* **PROBLEM TO SOLVE**: Starting with the first line and ending with the last, transcribe the data exactly.

* **RECORDED DATA**:
########

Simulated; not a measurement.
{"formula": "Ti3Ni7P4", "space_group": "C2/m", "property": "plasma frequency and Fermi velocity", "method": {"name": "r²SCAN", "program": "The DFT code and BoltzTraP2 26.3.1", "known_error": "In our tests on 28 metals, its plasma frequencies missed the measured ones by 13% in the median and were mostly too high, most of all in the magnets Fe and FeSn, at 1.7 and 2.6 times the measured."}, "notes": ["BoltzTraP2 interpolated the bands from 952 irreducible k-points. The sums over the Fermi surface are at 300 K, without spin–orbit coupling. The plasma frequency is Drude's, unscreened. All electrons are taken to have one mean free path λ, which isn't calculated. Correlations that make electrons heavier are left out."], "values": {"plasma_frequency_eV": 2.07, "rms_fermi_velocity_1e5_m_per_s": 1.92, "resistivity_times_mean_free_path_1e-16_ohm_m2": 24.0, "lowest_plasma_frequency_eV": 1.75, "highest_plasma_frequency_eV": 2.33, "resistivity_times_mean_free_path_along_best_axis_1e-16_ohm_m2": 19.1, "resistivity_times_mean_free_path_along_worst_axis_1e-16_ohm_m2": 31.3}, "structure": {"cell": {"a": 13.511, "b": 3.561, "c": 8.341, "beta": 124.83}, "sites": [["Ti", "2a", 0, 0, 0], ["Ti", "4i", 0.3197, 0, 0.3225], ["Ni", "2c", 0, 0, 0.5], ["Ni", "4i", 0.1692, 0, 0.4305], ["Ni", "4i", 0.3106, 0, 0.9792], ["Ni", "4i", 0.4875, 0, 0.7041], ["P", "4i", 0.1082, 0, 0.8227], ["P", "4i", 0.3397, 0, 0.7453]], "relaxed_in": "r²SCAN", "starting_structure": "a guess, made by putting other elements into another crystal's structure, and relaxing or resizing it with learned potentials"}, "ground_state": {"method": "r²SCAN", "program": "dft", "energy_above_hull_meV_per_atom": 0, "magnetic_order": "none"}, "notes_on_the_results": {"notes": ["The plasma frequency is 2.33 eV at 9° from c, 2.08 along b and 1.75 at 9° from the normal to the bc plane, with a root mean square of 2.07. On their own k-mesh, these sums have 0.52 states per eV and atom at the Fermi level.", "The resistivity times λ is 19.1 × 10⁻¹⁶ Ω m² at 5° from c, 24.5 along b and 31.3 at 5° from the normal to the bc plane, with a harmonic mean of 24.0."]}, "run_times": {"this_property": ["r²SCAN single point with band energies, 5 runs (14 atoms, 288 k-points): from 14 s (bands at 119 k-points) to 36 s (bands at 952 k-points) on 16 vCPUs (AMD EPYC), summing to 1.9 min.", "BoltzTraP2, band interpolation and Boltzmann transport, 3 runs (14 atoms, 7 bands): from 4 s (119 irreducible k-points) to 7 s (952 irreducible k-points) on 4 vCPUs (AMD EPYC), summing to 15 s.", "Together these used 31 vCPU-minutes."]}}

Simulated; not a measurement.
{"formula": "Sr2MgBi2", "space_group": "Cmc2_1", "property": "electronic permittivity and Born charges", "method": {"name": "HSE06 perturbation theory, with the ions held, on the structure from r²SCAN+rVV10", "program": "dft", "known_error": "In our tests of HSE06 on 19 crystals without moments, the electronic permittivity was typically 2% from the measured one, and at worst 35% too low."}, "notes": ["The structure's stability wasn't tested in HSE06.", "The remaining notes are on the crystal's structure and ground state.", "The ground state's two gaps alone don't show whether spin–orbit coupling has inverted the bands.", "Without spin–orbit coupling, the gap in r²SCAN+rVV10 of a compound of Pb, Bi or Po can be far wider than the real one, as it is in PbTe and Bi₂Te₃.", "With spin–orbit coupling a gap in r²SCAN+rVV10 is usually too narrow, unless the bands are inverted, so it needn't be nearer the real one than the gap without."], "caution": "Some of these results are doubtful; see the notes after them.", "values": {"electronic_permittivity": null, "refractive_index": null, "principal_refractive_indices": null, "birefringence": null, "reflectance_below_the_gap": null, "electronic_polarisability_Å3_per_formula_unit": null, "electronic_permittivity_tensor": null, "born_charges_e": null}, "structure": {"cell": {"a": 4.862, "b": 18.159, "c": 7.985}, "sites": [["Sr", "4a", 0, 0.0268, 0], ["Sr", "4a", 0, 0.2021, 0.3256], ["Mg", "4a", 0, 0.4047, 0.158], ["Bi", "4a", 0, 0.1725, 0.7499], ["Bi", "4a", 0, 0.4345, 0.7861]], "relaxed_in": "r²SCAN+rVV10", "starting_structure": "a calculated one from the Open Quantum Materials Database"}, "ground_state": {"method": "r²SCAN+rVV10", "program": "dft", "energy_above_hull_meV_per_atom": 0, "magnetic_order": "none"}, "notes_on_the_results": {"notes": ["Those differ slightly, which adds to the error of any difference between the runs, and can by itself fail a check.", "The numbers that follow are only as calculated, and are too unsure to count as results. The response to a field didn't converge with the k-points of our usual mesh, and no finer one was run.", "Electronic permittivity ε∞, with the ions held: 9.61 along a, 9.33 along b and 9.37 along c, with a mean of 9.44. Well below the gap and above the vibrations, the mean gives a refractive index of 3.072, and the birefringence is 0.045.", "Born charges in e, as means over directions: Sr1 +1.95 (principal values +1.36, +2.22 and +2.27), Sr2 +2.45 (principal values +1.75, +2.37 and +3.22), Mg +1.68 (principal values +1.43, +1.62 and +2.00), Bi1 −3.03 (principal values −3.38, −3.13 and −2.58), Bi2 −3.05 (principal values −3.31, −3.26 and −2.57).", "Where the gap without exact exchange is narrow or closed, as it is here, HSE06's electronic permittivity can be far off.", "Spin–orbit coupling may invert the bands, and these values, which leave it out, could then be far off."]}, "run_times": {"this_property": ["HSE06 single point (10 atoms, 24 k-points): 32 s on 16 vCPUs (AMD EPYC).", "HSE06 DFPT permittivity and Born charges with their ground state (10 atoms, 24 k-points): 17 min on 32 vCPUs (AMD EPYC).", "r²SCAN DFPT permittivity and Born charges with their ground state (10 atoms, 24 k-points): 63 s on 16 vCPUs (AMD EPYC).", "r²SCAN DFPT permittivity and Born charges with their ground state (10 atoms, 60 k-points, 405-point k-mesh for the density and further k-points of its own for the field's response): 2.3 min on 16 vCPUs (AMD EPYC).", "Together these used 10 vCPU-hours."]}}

########

* **TASK ANSWER**:
Simulated; not a measurement.
{"formula": "Ti3Ni7P4", "space_group": "C2/m", "property": "plasma frequency and Fermi velocity", "method": {"name": "r²SCAN", "program": "The DFT code and BoltzTraP2 26.3.1", "known_error": "In our tests on 28 metals, its plasma frequencies missed the measured ones by 13% in the median and were mostly too high, most of all in the magnets Fe and FeSn, at 1.7 and 2.6 times the measured."}, "notes": ["BoltzTraP2 interpolated the bands from 952 irreducible k-points. The sums over the Fermi surface are at 300 K, without spin–orbit coupling. The plasma frequency is Drude's, unscreened. All electrons are taken to have one mean free path λ, which isn't calculated. Correlations that make electrons heavier are left out."], "values": {"plasma_frequency_eV": 2.07, "rms_fermi_velocity_1e5_m_per_s": 1.92, "resistivity_times_mean_free_path_1e-16_ohm_m2": 24.0, "lowest_plasma_frequency_eV": 1.75, "highest_plasma_frequency_eV": 2.33, "resistivity_times_mean_free_path_along_best_axis_1e-16_ohm_m2": 19.1, "resistivity_times_mean_free_path_along_worst_axis_1e-16_ohm_m2": 31.3}, "structure": {"cell": {"a": 13.511, "b": 3.561, "c": 8.341, "beta": 124.83}, "sites": [["Ti", "2a", 0, 0, 0], ["Ti", "4i", 0.3197, 0, 0.3225], ["Ni", "2c", 0, 0, 0.5], ["Ni", "4i", 0.1692, 0, 0.4305], ["Ni", "4i", 0.3106, 0, 0.9792], ["Ni", "4i", 0.4875, 0, 0.7041], ["P", "4i", 0.1082, 0, 0.8227], ["P", "4i", 0.3397, 0, 0.7453]], "relaxed_in": "r²SCAN", "starting_structure": "a guess, made by putting other elements into another crystal's structure, and relaxing or resizing it with learned potentials"}, "ground_state": {"method": "r²SCAN", "program": "dft", "energy_above_hull_meV_per_atom": 0, "magnetic_order": "none"}, "notes_on_the_results": {"notes": ["The plasma frequency is 2.33 eV at 9° from c, 2.08 along b and 1.75 at 9° from the normal to the bc plane, with a root mean square of 2.07. On their own k-mesh, these sums have 0.52 states per eV and atom at the Fermi level.", "The resistivity times λ is 19.1 × 10⁻¹⁶ Ω m² at 5° from c, 24.5 along b and 31.3 at 5° from the normal to the bc plane, with a harmonic mean of 24.0."]}, "run_times": {"this_property": ["r²SCAN single point with band energies, 5 runs (14 atoms, 288 k-points): from 14 s (bands at 119 k-points) to 36 s (bands at 952 k-points) on 16 vCPUs (AMD EPYC), summing to 1.9 min.", "BoltzTraP2, band interpolation and Boltzmann transport, 3 runs (14 atoms, 7 bands): from 4 s (119 irreducible k-points) to 7 s (952 irreducible k-points) on 4 vCPUs (AMD EPYC), summing to 15 s.", "Together these used 31 vCPU-minutes."]}}

Simulated; not a measurement.
{"formula": "Sr2MgBi2", "space_group": "Cmc2_1", "property": "electronic permittivity and Born charges", "method": {"name": "HSE06 perturbation theory, with the ions held, on the structure from r²SCAN+rVV10", "program": "dft", "known_error": "In our tests of HSE06 on 19 crystals without moments, the electronic permittivity was typically 2% from the measured one, and at worst 35% too low."}, "notes": ["The structure's stability wasn't tested in HSE06.", "The remaining notes are on the crystal's structure and ground state.", "The ground state's two gaps alone don't show whether spin–orbit coupling has inverted the bands.", "Without spin–orbit coupling, the gap in r²SCAN+rVV10 of a compound of Pb, Bi or Po can be far wider than the real one, as it is in PbTe and Bi₂Te₃.", "With spin–orbit coupling a gap in r²SCAN+rVV10 is usually too narrow, unless the bands are inverted, so it needn't be nearer the real one than the gap without."], "caution": "Some of these results are doubtful; see the notes after them.", "values": {"electronic_permittivity": null, "refractive_index": null, "principal_refractive_indices": null, "birefringence": null, "reflectance_below_the_gap": null, "electronic_polarisability_Å3_per_formula_unit": null, "electronic_permittivity_tensor": null, "born_charges_e": null}, "structure": {"cell": {"a": 4.862, "b": 18.159, "c": 7.985}, "sites": [["Sr", "4a", 0, 0.0268, 0], ["Sr", "4a", 0, 0.2021, 0.3256], ["Mg", "4a", 0, 0.4047, 0.158], ["Bi", "4a", 0, 0.1725, 0.7499], ["Bi", "4a", 0, 0.4345, 0.7861]], "relaxed_in": "r²SCAN+rVV10", "starting_structure": "a calculated one from the Open Quantum Materials Database"}, "ground_state": {"method": "r²SCAN+rVV10", "program": "dft", "energy_above_hull_meV_per_atom": 0, "magnetic_order": "none"}, "notes_on_the_results": {"notes": ["Those differ slightly, which adds to the error of any difference between the runs, and can by itself fail a check.", "The numbers that follow are only as calculated, and are too unsure to count as results. The response to a field didn't converge with the k-points of our usual mesh, and no finer one was run.", "Electronic permittivity ε∞, with the ions held: 9.61 along a, 9.33 along b and 9.37 along c, with a mean of 9.44. Well below the gap and above the vibrations, the mean gives a refractive index of 3.072, and the birefringence is 0.045.", "Born charges in e, as means over directions: Sr1 +1.95 (principal values +1.36, +2.22 and +2.27), Sr2 +2.45 (principal values +1.75, +2.37 and +3.22), Mg +1.68 (principal values +1.43, +1.62 and +2.00), Bi1 −3.03 (principal values −3.38, −3.13 and −2.58), Bi2 −3.05 (principal values −3.31, −3.26 and −2.57).", "Where the gap without exact exchange is narrow or closed, as it is here, HSE06's electronic permittivity can be far off.", "Spin–orbit coupling may invert the bands, and these values, which leave it out, could then be far off."]}, "run_times": {"this_property": ["HSE06 single point (10 atoms, 24 k-points): 32 s on 16 vCPUs (AMD EPYC).", "HSE06 DFPT permittivity and Born charges with their ground state (10 atoms, 24 k-points): 17 min on 32 vCPUs (AMD EPYC).", "r²SCAN DFPT permittivity and Born charges with their ground state (10 atoms, 24 k-points): 63 s on 16 vCPUs (AMD EPYC).", "r²SCAN DFPT permittivity and Born charges with their ground state (10 atoms, 60 k-points, 405-point k-mesh for the density and further k-points of its own for the field's response): 2.3 min on 16 vCPUs (AMD EPYC).", "Together these used 10 vCPU-hours."]}}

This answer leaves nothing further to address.